On August 15, a Friday, and upon the failure of negotiations, or it presumed so, the population- at a gunshot- was rounded up and taken to the secondary school to the north of the village which was serving as the emir's base.

At the school, which is now turned into a museum commemorating victims, men and adults were unfolded and bundled into pick- up vehicles. Taken some distance northward, they were killed on the spot. However, some were not killed instantly, they died of their injuries hours, possibly days, being too seriously wounded to drag themselves away. They succumbed to their agonies.

The remainder were taken to the Technical Institute in the village of Solagh, a south –east village of the city of Shingal.

While boys under seven were spared to be recruited later into the 'Cubs of the Caliphate', unmarried girls, mostly between the ages of 13 and 16, were selected and taken away to be sold as sex slaves.

In the early hours of August 16, those deemed to be past childbearing and heavily pregnant were separated, killed and tossed into a pit, the site which is known now as ''the Mothers' Cemetery,'' while survivors- mostly women and children- were transported to the villages of Qaser Mahrab, Qasel Qio and Khadra, just outside Tal Afar. Anyone who tried to escape was beaten at the first attempt, and executed at the second.

Nearly 400 men were killed on that day while in Solagh, 73 women and 12 children were killed- some buried alive. https://www.timesofisrael.com/islamic-state-said-to-bury-women-and-children-alive/

Specifically intent on de-Yazidization, the Islamic State moved Yazidis deeply to various parts in Syria and Iraq far away from their cultural homelands. At the core of its policy implemented against Yazidis lies the intent to eradicate proper the Yazidi unique culture.

 

Notably particularly, the Kocho mass murder is the actual realization of the extremist group's ideology against the Yazidi community as a whole. Kocho is a case in point.
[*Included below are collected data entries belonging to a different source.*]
Relaxed structures: AuCuSn2

Biaxial strain was applied to AuCuSn2 in the (0001) plane. Positive strain is tensile. The atoms and the rest of the lattice relaxed, so that the only stress is the imposed one.

AuCuSn2 (R3), relaxed in RPBE (SIESTA):
{"group": "R3", "cell": {"a": 7.631, "c": 16.204}, "sites": [["Au", "3a", 0, 0, 0.0003], ["Au", "3a", 0, 0, 0.4945], ["Au", "3a", 0, 0, 0.6697], ["Cu", "3a", 0, 0, 0.1695], ["Cu", "3a", 0, 0, 0.329], ["Cu", "3a", 0, 0, 0.8349], ["Sn", "9b", 0.004, 0.3341, 0.7528], ["Sn", "9b", 0.0136, 0.6721, 0.9145]]}

AuCuSn2 (R3), -1% biaxial strain in the (0001) plane, relaxed in r2SCAN (VASP):
{"group": "R3", "cell": {"a": 7.327, "c": 15.947}, "sites": [["Au", "3a", 0, 0, 0], ["Au", "3a", 0, 0, 0.4947], ["Au", "3a", 0, 0, 0.6695], ["Cu", "3a", 0, 0, 0.1698], ["Cu", "3a", 0, 0, 0.3292], ["Cu", "3a", 0, 0, 0.8345], ["Sn", "9b", 0.0049, 0.3343, 0.7535], ["Sn", "9b", 0.0154, 0.6732, 0.9139]]}

AuCuSn2 (R3), -1% biaxial strain in the (0001) plane, relaxed in PBE (VASP):
{"group": "R3", "cell": {"a": 7.417, "c": 16.15}, "sites": [["Au", "3a", 0, 0, 0.4951], ["Au", "3a", 0, 0, 0.6695], ["Au", "3a", 0, 0, 0.9999], ["Cu", "3a", 0, 0, 0.1694], ["Cu", "3a", 0, 0, 0.3296], ["Cu", "3a", 0, 0, 0.8345], ["Sn", "9b", 0.0043, 0.3342, 0.7531], ["Sn", "9b", 0.0154, 0.673, 0.9142]]}

AuCuSn2 (R3), -1% biaxial strain in the (0001) plane, relaxed in RPBE (SIESTA):
{"group": "R3", "cell": {"a": 7.555, "c": 16.332}, "sites": [["Au", "3a", 0, 0, 0.0001], ["Au", "3a", 0, 0, 0.4951], ["Au", "3a", 0, 0, 0.6696], ["Cu", "3a", 0, 0, 0.1694], ["Cu", "3a", 0, 0, 0.3297], ["Cu", "3a", 0, 0, 0.8347], ["Sn", "9b", 0.004, 0.3343, 0.7528], ["Sn", "9b", 0.0141, 0.6725, 0.9144]]}

AuCuSn2 (R3), +1% biaxial strain in the (0001) plane, relaxed in r2SCAN (VASP):
{"group": "R3", "cell": {"a": 7.475, "c": 15.737}, "sites": [["Au", "3a", 0, 0, 0.0007], ["Au", "3a", 0, 0, 0.4937], ["Au", "3a", 0, 0, 0.6699], ["Cu", "3a", 0, 0, 0.1701], ["Cu", "3a", 0, 0, 0.3281], ["Cu", "3a", 0, 0, 0.835], ["Sn", "9b", 0.0045, 0.3338, 0.7533], ["Sn", "9b", 0.0144, 0.6727, 0.9141]]}

AuCuSn2 (R3), +1% biaxial strain in the (0001) plane, relaxed in PBE (VASP):
{"group": "R3", "cell": {"a": 7.567, "c": 15.919}, "sites": [["Au", "3a", 0, 0, 0.0005], ["Au", "3a", 0, 0, 0.494], ["Au", "3a", 0, 0, 0.6699], ["Cu", "3a", 0, 0, 0.1699], ["Cu", "3a", 0, 0, 0.3284], ["Cu", "3a", 0, 0, 0.8349], ["Sn", "9b", 0.0041, 0.3338, 0.753], ["Sn", "9b", 0.0142, 0.6725, 0.9144]]}

AuCuSn2 (R3), +1% biaxial strain in the (0001) plane, relaxed in RPBE (SIESTA):
{"group": "R3", "cell": {"a": 7.707, "c": 16.093}, "sites": [["Au", "3a", 0, 0, 0.0006], ["Au", "3a", 0, 0, 0.4941], ["Au", "3a", 0, 0, 0.6699], ["Cu", "3a", 0, 0, 0.1698], ["Cu", "3a", 0, 0, 0.3285], ["Cu", "3a", 0, 0, 0.835], ["Sn", "9b", 0.0037, 0.334, 0.7527], ["Sn", "9b", 0.0131, 0.672, 0.9146]]}

AuCuSn2 (R3), +2% biaxial strain in the (0001) plane, relaxed in r2SCAN (VASP):
{"group": "R3", "cell": {"a": 7.549, "c": 15.65}, "sites": [["Au", "3a", 0, 0, 0.001], ["Au", "3a", 0, 0, 0.4932], ["Au", "3a", 0, 0, 0.6701], ["Cu", "3a", 0, 0, 0.1702], ["Cu", "3a", 0, 0, 0.3277], ["Cu", "3a", 0, 0, 0.8353], ["Sn", "9b", 0.0043, 0.3336, 0.7532], ["Sn", "9b", 0.014, 0.6725, 0.9143]]}

AuCuSn2 (R3), +2% biaxial strain in the (0001) plane, relaxed in PBE (VASP):
{"group": "R3", "cell": {"a": 7.642, "c": 15.825}, "sites": [["Au", "3a", 0, 0, 0.0008], ["Au", "3a", 0, 0, 0.4935], ["Au", "3a", 0, 0, 0.6701], ["Cu", "3a", 0, 0, 0.17], ["Cu", "3a", 0, 0, 0.3279], ["Cu", "3a", 0, 0, 0.8351], ["Sn", "9b", 0.004, 0.3336, 0.753], ["Sn", "9b", 0.0138, 0.6723, 0.9145]]}

AuCuSn2 (R3), +2% biaxial strain in the (0001) plane, relaxed in RPBE (SIESTA):
{"group": "R3", "cell": {"a": 7.783, "c": 15.994}, "sites": [["Au", "3a", 0, 0, 0.0009], ["Au", "3a", 0, 0, 0.4937], ["Au", "3a", 0, 0, 0.6701], ["Cu", "3a", 0, 0, 0.1698], ["Cu", "3a", 0, 0, 0.3282], ["Cu", "3a", 0, 0, 0.8352], ["Sn", "9b", 0.0037, 0.334, 0.7527], ["Sn", "9b", 0.0129, 0.6719, 0.9147]]}

AuCuSn2 (R3), +2% biaxial strain in the (0001) plane, other dimensions held, relaxed in r2SCAN (VASP):
{"group": "R3", "cell": {"a": 7.549, "c": 15.842}, "sites": [["Au", "3a", 0, 0, 0.0007], ["Au", "3a", 0, 0, 0.4935], ["Au", "3a", 0, 0, 0.6701], ["Cu", "3a", 0, 0, 0.1702], ["Cu", "3a", 0, 0, 0.328], ["Cu", "3a", 0, 0, 0.8351], ["Sn", "9b", 0.0044, 0.3338, 0.7532], ["Sn", "9b", 0.014, 0.6725, 0.9143]]}

AuCuSn2 (R3), +2% biaxial strain in the (0001) plane, other dimensions held, relaxed in PBE (VASP):
{"group": "R3", "cell": {"a": 7.642, "c": 16.026}, "sites": [["Au", "3a", 0, 0, 0.0006], ["Au", "3a", 0, 0, 0.4938], ["Au", "3a", 0, 0, 0.6701], ["Cu", "3a", 0, 0, 0.17], ["Cu", "3a", 0, 0, 0.3282], ["Cu", "3a", 0, 0, 0.835], ["Sn", "9b", 0.0041, 0.3338, 0.753], ["Sn", "9b", 0.0138, 0.6723, 0.9145]]}

AuCuSn2 (R3), +2% biaxial strain in the (0001) plane, other dimensions held, relaxed in RPBE (SIESTA):
{"group": "R3", "cell": {"a": 7.783, "c": 16.203}, "sites": [["Au", "3a", 0, 0, 0.0007], ["Au", "3a", 0, 0, 0.4938], ["Au", "3a", 0, 0, 0.67], ["Cu", "3a", 0, 0, 0.1698], ["Cu", "3a", 0, 0, 0.3283], ["Cu", "3a", 0, 0, 0.8352], ["Sn", "9b", 0.004, 0.3341, 0.7527], ["Sn", "9b", 0.0127, 0.6718, 0.9147]]}
Relaxed structures: Ca2LaSe3

In Ca2LaSe3, one Se atom in 12 (next to 3 Ca and 3 La) was replaced by P, S or Br. All runs used one cell of 24 atoms, in which the atoms and the lattice relaxed.

Ca2LaSe3 (P-3m1), relaxed in r2SCAN (VASP):
{"group": "P-3m1", "cell": {"a": 4.216, "c": 10.493}, "sites": [["Ca", "2d", "1/3", "2/3", 0.6617], ["La", "1a", 0, 0, 0], ["Se", "1b", 0, 0, 0.5], ["Se", "2d", "1/3", "2/3", 0.1765]]}

Ca2LaSe3 (P-3m1), relaxed in PBEsol (GPAW):
{"group": "P-3m1", "cell": {"a": 4.164, "c": 10.359}, "sites": [["Ca", "2d", "1/3", "2/3", 0.3382], ["La", "1a", 0, 0, 0], ["Se", "1b", 0, 0, 0.5], ["Se", "2d", "1/3", "2/3", 0.8237]]}

P substituting for Se (next to 3 Ca and 3 La) in Ca2LaSe3 (P-3m1), 1 in 12, relaxed in r2SCAN (VASP):
{"group": "P3m1", "cell": {"a": 8.452, "c": 10.447}, "sites": [["Ca", "1a", 0, 0, 0.3383], ["Ca", "1c", "2/3", "1/3", 0.6601], ["Ca", "3d", 0.001, 0.5005, 0.3401], ["Ca", "3d", 0.162, 0.3241, 0.6656], ["La", "1b", "1/3", "2/3", 0.9989], ["La", "3d", 0.3247, 0.1624, 0.995], ["P", "1a", 0, 0, 0.8325], ["Se", "1b", "1/3", "2/3", 0.5028], ["Se", "1c", "2/3", "1/3", 0.1719], ["Se", "3d", 0.1671, 0.3342, 0.1757], ["Se", "3d", 0.3338, 0.1669, 0.4986], ["Se", "3d", 0.5003, 0.0007, 0.8236]]}

P substituting for Se (next to 3 Ca and 3 La) in Ca2LaSe3 (P-3m1), 1 in 12, relaxed in PBEsol (GPAW):
{"group": "P3m1", "cell": {"a": 8.35, "c": 10.311}, "sites": [["Ca", "1a", 0, 0, 0.3382], ["Ca", "1c", "2/3", "1/3", 0.6602], ["Ca", "3d", 0.0011, 0.5006, 0.3399], ["Ca", "3d", 0.1621, 0.3242, 0.6654], ["La", "1b", "1/3", "2/3", 0.9988], ["La", "3d", 0.3259, 0.1629, 0.9954], ["P", "1a", 0, 0, 0.8325], ["Se", "1b", "1/3", "2/3", 0.5032], ["Se", "1c", "2/3", "1/3", 0.172], ["Se", "3d", 0.1671, 0.3342, 0.1754], ["Se", "3d", 0.3337, 0.1669, 0.4986], ["Se", "3d", 0.5002, 0.0005, 0.8237]]}

S substituting for Se (next to 3 Ca and 3 La) in Ca2LaSe3 (P-3m1), 1 in 12, relaxed in r2SCAN (VASP):
{"group": "P3m1", "cell": {"a": 8.407, "c": 10.456}, "sites": [["Ca", "1a", 0, 0, 0.3374], ["Ca", "1c", "2/3", "1/3", 0.661], ["Ca", "3d", 0.0002, 0.5001, 0.339], ["Ca", "3d", 0.1639, 0.3278, 0.665], ["La", "1b", "1/3", "2/3", 0.9993], ["La", "3d", 0.3254, 0.1627, 0.997], ["S", "1a", 0, 0, 0.8243], ["Se", "1b", "1/3", "2/3", 0.5024], ["Se", "1c", "2/3", "1/3", 0.1722], ["Se", "3d", 0.167, 0.334, 0.1766], ["Se", "3d", 0.3327, 0.1663, 0.5003], ["Se", "3d", 0.5005, 0.001, 0.8233]]}

S substituting for Se (next to 3 Ca and 3 La) in Ca2LaSe3 (P-3m1), 1 in 12, relaxed in PBEsol (GPAW):
{"group": "P3m1", "cell": {"a": 8.305, "c": 10.323}, "sites": [["Ca", "1a", 0, 0, 0.3375], ["Ca", "1c", "2/3", "1/3", 0.661], ["Ca", "3d", 0.0004, 0.5002, 0.3389], ["Ca", "3d", 0.1636, 0.3273, 0.6652], ["La", "1b", "1/3", "2/3", 0.9993], ["La", "3d", 0.3266, 0.1633, 0.9969], ["S", "1a", 0, 0, 0.8253], ["Se", "1b", "1/3", "2/3", 0.5028], ["Se", "1c", "2/3", "1/3", 0.1722], ["Se", "3d", 0.1669, 0.3337, 0.1762], ["Se", "3d", 0.3327, 0.1663, 0.5002], ["Se", "3d", 0.5004, 0.0007, 0.8232]]}

Br substituting for Se (next to 3 Ca and 3 La) in Ca2LaSe3 (P-3m1), 1 in 12, relaxed in r2SCAN (VASP):
{"group": "P3m1", "cell": {"a": 8.415, "c": 10.534}, "sites": [["Br", "1a", 0, 0, 0.8176], ["Ca", "1a", 0, 0, 0.3383], ["Ca", "1c", "2/3", "1/3", 0.6642], ["Ca", "3d", 0.172, 0.344, 0.6574], ["Ca", "3d", 0.5004, 0.0008, 0.3364], ["La", "1b", "1/3", "2/3", 0.0012], ["La", "3d", 0.3454, 0.1727, 0.0041], ["Se", "1b", "1/3", "2/3", 0.4962], ["Se", "1c", "2/3", "1/3", 0.1835], ["Se", "3d", 0.0022, 0.5011, 0.8223], ["Se", "3d", 0.1661, 0.3323, 0.177], ["Se", "3d", 0.3318, 0.1659, 0.5026]]}

Br substituting for Se (next to 3 Ca and 3 La) in Ca2LaSe3 (P-3m1), 1 in 12, relaxed in PBEsol (GPAW):
{"group": "P3m1", "cell": {"a": 8.31, "c": 10.396}, "sites": [["Br", "1a", 0, 0, 0.817], ["Ca", "1a", 0, 0, 0.3382], ["Ca", "1c", "2/3", "1/3", 0.6635], ["Ca", "3d", 0.172, 0.3439, 0.6582], ["Ca", "3d", 0.5007, 0.0013, 0.3365], ["La", "1b", "1/3", "2/3", 0.0008], ["La", "3d", 0.3398, 0.1699, 0.0036], ["Se", "1b", "1/3", "2/3", 0.4961], ["Se", "1c", "2/3", "1/3", 0.1801], ["Se", "3d", 0.0008, 0.5004, 0.8233], ["Se", "3d", 0.1665, 0.3331, 0.1773], ["Se", "3d", 0.3319, 0.166, 0.5025]]}
Relaxed surfaces of YPt2Si (Pnma)

Miller indices refer to the conventional cell with roughly a = 7.3 Å, b = 7.0 Å, c = 5.5 Å. A slab's termination, or an adsorbate's site, needn't be the most stable one. Unless it was free, the lattice is the bulk crystal's, which may come from another functional.

A (211) slab with O2H added as an adsorbate (1 H, 2 O, 24 Pt, 12 Si and 12 Y atoms), relaxed in r2SCAN with the first 30 atoms held:
51
Lattice="8.8517 0 0 -1.9887 11.3059 0 0 0 23.6817" pbc="T T F"
Pt 1.641 1.211 6.667
Si 5.107 9.652 6.847
Si 1.094 3.445 7.335
Y 3.119 7.62 7.297
Si 0.899 10.591 7.263
Pt -1.491 10.053 7.416
Pt 0.624 5.788 7.613
Y 4.123 2.091 7.722
Pt 7.318 4.129 7.67
Y 7.963 1.203 8.018
Pt 3.124 10.66 8.007
Y 6.964 7.168 8.18
Pt 3.034 4.692 8.262
Pt 0.682 8.569 8.406
Si 5.348 4.64 8.833
Pt 5.165 9.304 9.245
Pt 1.687 2.105 9.386
Si 1.676 6.611 9.553
Pt 4.109 6.706 9.915
Pt 6.112 2.635 10.001
Y -0.124 4.239 10.117
Si 6.188 0.147 10.178
Y -1.022 10.223 10.298
Pt 3.833 0.665 10.352
Pt -0.401 7.351 10.829
Y 2.464 9.098 10.884
Si 6.095 7.869 11.004
Y 3.555 3.777 11.065
Pt 6.172 5.381 11.181
Pt 8.174 1.309 11.266
Si 1.749 1.376 11.64
Pt 1.75 5.912 11.794
Pt 5.17 10.003 11.944
Si 6.951 3.391 12.317
Pt 0.441 3.364 12.837
Pt 0.781 10.753 12.813
Y 4.279 6.691 13.122
Y 5.424 0.859 13.161
Pt -1.521 8.747 13.154
Y -0.685 5.969 13.432
Pt 2.841 2.207 13.54
Pt 4.993 3.875 13.522
Pt 2.999 9.243 13.781
Si 2.348 4.531 13.869
Y 0.189 0.499 13.989
Si 0.659 8.736 13.998
Si 5.299 9.28 14.234
Pt 1.814 6.756 14.545
O 7.013 0.824 14.844
H 7.541 2.703 14.873
O 7.791 1.932 15.435

A (211) slab with O2H added as an adsorbate (1 H, 2 O, 24 Pt, 12 Si and 12 Y atoms), relaxed in r2SCAN with the first 30 atoms held:
51
Lattice="8.8517 0 0 -1.9887 11.3059 0 0 0 23.6817" pbc="T T F"
Pt 1.641 1.211 6.667
Si 5.107 9.652 6.847
Si 1.094 3.445 7.335
Y 3.119 7.62 7.297
Si 0.899 10.591 7.263
Pt -1.491 10.053 7.416
Pt 0.624 5.788 7.613
Y 4.123 2.091 7.722
Pt 7.318 4.129 7.67
Y 7.963 1.203 8.018
Pt 3.124 10.66 8.007
Y 6.964 7.168 8.18
Pt 3.034 4.692 8.262
Pt 0.682 8.569 8.406
Si 5.348 4.64 8.833
Pt 5.165 9.304 9.245
Pt 1.687 2.105 9.386
Si 1.676 6.611 9.553
Pt 4.109 6.706 9.915
Pt 6.112 2.635 10.001
Y -0.124 4.239 10.117
Si 6.188 0.147 10.178
Y -1.022 10.223 10.298
Pt 3.833 0.665 10.352
Pt -0.401 7.351 10.829
Y 2.464 9.098 10.884
Si 6.095 7.869 11.004
Y 3.555 3.777 11.065
Pt 6.172 5.381 11.181
Pt 8.174 1.309 11.266
Si 1.752 1.378 11.632
Pt 1.739 5.898 11.792
Pt 5.156 10.025 11.957
Si 6.92 3.386 12.311
Pt 0.803 10.745 12.799
Pt 0.397 3.333 12.891
Y 4.294 6.722 13.133
Pt 7.278 8.673 13.134
Y 5.429 0.842 13.347
Pt 2.806 2.203 13.545
Pt 4.955 3.9 13.52
Y -0.686 5.924 13.457
Pt 2.992 9.205 13.768
Y 0.242 0.384 13.92
Si 2.327 4.536 13.857
Si 0.623 8.718 13.948
Si 5.296 9.391 14.289
Pt 1.803 6.761 14.542
O 7.278 1.476 14.936
H 7.172 2.448 14.897
O 5.981 0.984 15.442

A (211) slab (24 Pt, 12 Si and 12 Y atoms), relaxed in r2SCAN with the first 30 atoms held:
48
Lattice="8.8517 0 0 -1.9887 11.3059 0 0 0 23.6817" pbc="T T F"
Pt 1.641 1.211 6.667
Si 5.107 9.652 6.847
Si 1.094 3.445 7.335
Y 3.119 7.62 7.297
Si 0.899 10.591 7.263
Pt -1.491 10.053 7.416
Pt 0.624 5.788 7.613
Y 4.123 2.091 7.722
Pt 7.318 4.129 7.67
Y 7.963 1.203 8.018
Pt 3.124 10.66 8.007
Y 6.964 7.168 8.18
Pt 3.034 4.692 8.262
Pt 0.682 8.569 8.406
Si 5.348 4.64 8.833
Pt 5.165 9.304 9.245
Pt 1.687 2.105 9.386
Si 1.676 6.611 9.553
Pt 4.109 6.706 9.915
Pt 6.112 2.635 10.001
Y -0.124 4.239 10.117
Si 6.188 0.147 10.178
Y -1.022 10.223 10.298
Pt 3.833 0.665 10.352
Pt -0.401 7.351 10.829
Y 2.464 9.098 10.884
Si 6.095 7.869 11.004
Y 3.555 3.777 11.065
Pt 6.172 5.381 11.181
Pt 8.174 1.309 11.266
Si 1.756 1.404 11.629
Pt 1.744 5.91 11.794
Pt 5.129 10.016 11.935
Si 6.934 3.375 12.35
Pt 0.762 10.753 12.777
Pt 0.398 3.324 12.921
Y 5.32 0.85 12.998
Y 4.319 6.813 13.164
Pt 7.17 8.667 13.178
Pt 4.965 3.89 13.511
Y -0.692 5.927 13.458
Pt 2.806 2.23 13.57
Si 2.337 4.571 13.848
Pt 2.932 9.27 13.766
Y 0.313 0.396 13.885
Si 0.541 8.733 13.929
Si 5.185 9.675 14.334
Pt 1.79 6.805 14.511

Even after converting to Islam, Yazidis were not treated on equal terms with Muslims. They were open to regular counts and were beaten on regular bases and sold time and again.

Although Kocho was liberated years ago, it remains derelict, survivors are still living in IDP camps in the Kurdistan Regional Government and tens of others are still missing in Syria and elsewhere.

The territorial defeat, however, of the Islamic State in Iraq 2017 and then in Syria in 2019 did not ensure the termination of the Yazidi suffering nor did it bring the Yazidi plight to an end.

In 2019 and 2020 the Kurdistan Regional Government, Iraqi Government with the support of the United Nations Investigative Team to Promote Accountability for Crimes Committed by ISIS (UNITAD), exhumed 17 mass graves in and around d Kocho.

In February 2021, bodies of 103 Kocho IS victims were finally laid to rest according to Yazidi religious and cultural rituals and traditions.

 

In December 2021, remains of another 41 victims were laid to final rest in the symbolic cemetery constructed for the Kocho victims.

https://www.france24.com/en/live-news/20211209-iraq-holds-funeral-for-yazidi-mass-grave-victims-of-is

The village of Kocho has become synonymous with the Yazidi genocide. For the time being, survivors mark time, waiting for justice to be served eight years after the calamity which made the village- among others- a dead one.